» **WHAT THE TASK ASKS**
Search the entries for the word "sites" and pull out each line that has it.

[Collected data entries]
Relaxed surfaces of NaPbIO6 (P312)

Miller indices refer to the conventional cell with roughly a = 5.4 Å, c = 5.0 Å. A slab's termination, or an adsorbate's site, needn't be the most stable one. Unless it was free, the lattice is the bulk crystal's, which may come from another functional.

A (0001) slab (6 I, 6 Na, 36 O and 6 Pb atoms), relaxed in r2SCAN+rVV10:
54
Lattice="5.3669 0 0 0 9.2957 0 0 0 29.6126" pbc="T T F"
Na 0.027 9.258 7.75
O 1.817 2.762 8.641
O 2.047 0.125 8.702
O 4.222 1.627 8.686
O 4.674 4.864 8.731
O 1.511 6.362 8.741
O 4.497 7.503 8.785
I 2.678 1.551 9.787
Pb 0.01 3.13 9.76
I 0.005 6.198 9.849
Pb 2.675 7.721 9.923
O 3.405 0.205 10.908
O 1.122 1.604 10.863
O 3.506 2.867 10.85
O 0.745 4.821 10.916
O 3.839 6.242 10.966
O 0.804 7.512 10.974
Na 5.363 0.034 12.327
Na 2.689 4.616 12.313
O 1.974 0.174 13.707
O 4.216 1.63 13.704
O 1.837 2.844 13.703
O 4.653 4.834 13.722
O 1.553 6.257 13.724
O 4.551 7.51 13.726
I 2.676 1.551 14.8
Pb 5.36 3.1 14.807
I 0.008 6.199 14.813
Pb 2.691 7.748 14.805
O 3.398 0.186 15.891
O 1.13 1.609 15.889
O 3.499 2.862 15.887
O 0.71 4.822 15.906
O 3.834 6.278 15.908
O 0.847 7.492 15.91
Na 2.687 4.682 17.286
Na 5.361 9.264 17.299
O 4.211 1.594 18.647
O 1.88 2.864 18.638
O 1.939 0.173 18.696
O 4.646 4.853 18.704
O 1.562 6.252 18.75
O 4.545 7.515 18.762
Pb 0.008 3.073 19.69
I 2.678 1.55 19.764
I 0.005 6.199 19.826
Pb 2.674 7.777 19.853
O 3.553 2.856 20.827
O 3.376 0.216 20.881
O 1.172 1.714 20.871
O 0.637 4.773 20.911
O 3.829 6.274 20.927
O 0.866 7.41 20.971
Na 2.657 4.61 21.862

A (0001) slab (10 I, 10 Na, 60 O and 10 Pb atoms), relaxed in r2SCAN+rVV10 with the first 32 atoms held:
90
Lattice="5.3669 0 0 0 9.2957 0 0 0 39.4743" pbc="T T F"
O 3.383 0.177 15.88
O 1.145 1.629 15.88
O 3.522 2.841 15.88
O 0.7 4.825 15.88
O 3.829 6.277 15.88
O 0.838 7.489 15.88
Na 0 0 17.272
Na 2.683 4.648 17.272
O 1.984 0.177 18.663
O 4.222 1.629 18.663
O 1.845 2.841 18.663
O 4.667 4.825 18.663
O 1.538 6.277 18.663
O 4.529 7.489 18.663
I 2.683 1.549 19.737
Pb 0 3.099 19.737
I 0 6.197 19.737
Pb 2.683 7.746 19.737
O 3.383 0.177 20.811
O 1.145 1.629 20.811
O 3.522 2.841 20.811
O 0.7 4.825 20.811
O 3.829 6.277 20.811
O 0.838 7.489 20.811
Na 0 0 22.203
Na 2.683 4.648 22.203
O 1.984 0.177 23.594
O 4.222 1.629 23.594
O 1.845 2.841 23.594
O 4.667 4.825 23.594
O 1.538 6.277 23.594
O 4.529 7.489 23.594
Na 0.027 9.257 7.724
O 1.818 2.761 8.619
O 2.046 0.125 8.678
O 4.222 1.624 8.664
O 4.675 4.861 8.705
O 1.511 6.361 8.713
O 4.496 7.502 8.757
Pb 0.009 3.128 9.737
I 2.678 1.549 9.765
I 0.005 6.197 9.82
Pb 2.675 7.72 9.896
O 1.122 1.603 10.842
O 3.506 2.866 10.828
O 3.404 0.203 10.886
O 0.744 4.821 10.889
O 3.838 6.24 10.937
O 0.802 7.512 10.946
Na 5.364 0.029 12.304
Na 2.688 4.619 12.288
O 1.969 0.179 13.692
O 4.226 1.618 13.692
O 1.855 2.85 13.69
O 4.649 4.828 13.694
O 1.545 6.257 13.694
O 4.54 7.507 13.696
I 2.684 1.549 14.786
Pb 0.001 3.1 14.781
I 0 6.198 14.784
Pb 2.683 7.744 14.781
I 2.684 1.55 24.69
Pb 0.001 3.097 24.693
I 0 6.197 24.688
Pb 2.683 7.748 24.693
O 3.402 0.18 25.781
O 1.138 1.609 25.78
O 3.51 2.859 25.778
O 0.714 4.827 25.782
O 3.824 6.266 25.782
O 0.829 7.498 25.784
Na 2.686 4.677 27.171
Na 5.363 9.267 27.186
O 4.213 1.592 28.537
O 1.881 2.864 28.528
O 1.939 0.173 28.585
O 4.647 4.851 28.588
O 1.561 6.251 28.633
O 4.544 7.514 28.646
Pb 0.009 3.072 29.578
I 2.679 1.549 29.654
I 0.006 6.197 29.709
Pb 2.674 7.775 29.737
O 3.554 2.854 30.717
O 3.375 0.213 30.77
O 1.173 1.713 30.761
O 0.638 4.772 30.796
O 3.829 6.272 30.81
O 0.865 7.409 30.855
Na 2.657 4.609 31.75
Relaxed structures: W2Mo

Biaxial strain was applied to W2Mo in the (0001) plane. Positive strain is tensile. Indices refer to the conventional cell of the ordered crystal (P-3m1). On the cubic axes of the simpler crystal in which Mo and W aren't told apart, (0001) is of the type {111}. The atoms and the rest of the lattice relaxed, so that the only stress is the imposed one.

W2Mo (P-3m1), -0.75% biaxial strain in the (0001) plane, relaxed in PBEsol:
{"group": "P-3m1", "cell": {"a": 4.417, "c": 2.743}, "sites": [["Mo", "1a", 0, 0, 0], ["W", "2d", "1/3", "2/3", 0.6686]]}

W2Mo (P-3m1), +0.75% biaxial strain in the (0001) plane, relaxed in PBEsol:
{"group": "P-3m1", "cell": {"a": 4.484, "c": 2.708}, "sites": [["Mo", "1a", 0, 0, 0], ["W", "2d", "1/3", "2/3", 0.6687]]}

W2Mo (P-3m1), +1.5% biaxial strain in the (0001) plane, other dimensions held, relaxed in PBEsol:
{"group": "P-3m1", "cell": {"a": 4.517, "c": 2.724}, "sites": [["Mo", "1a", 0, 0, 0], ["W", "2d", "1/3", "2/3", 0.6685]]}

» **OUTPUT BELOW**
{"group": "P-3m1", "cell": {"a": 4.417, "c": 2.743}, "sites": [["Mo", "1a", 0, 0, 0], ["W", "2d", "1/3", "2/3", 0.6686]]}
{"group": "P-3m1", "cell": {"a": 4.484, "c": 2.708}, "sites": [["Mo", "1a", 0, 0, 0], ["W", "2d", "1/3", "2/3", 0.6687]]}
{"group": "P-3m1", "cell": {"a": 4.517, "c": 2.724}, "sites": [["Mo", "1a", 0, 0, 0], ["W", "2d", "1/3", "2/3", 0.6685]]}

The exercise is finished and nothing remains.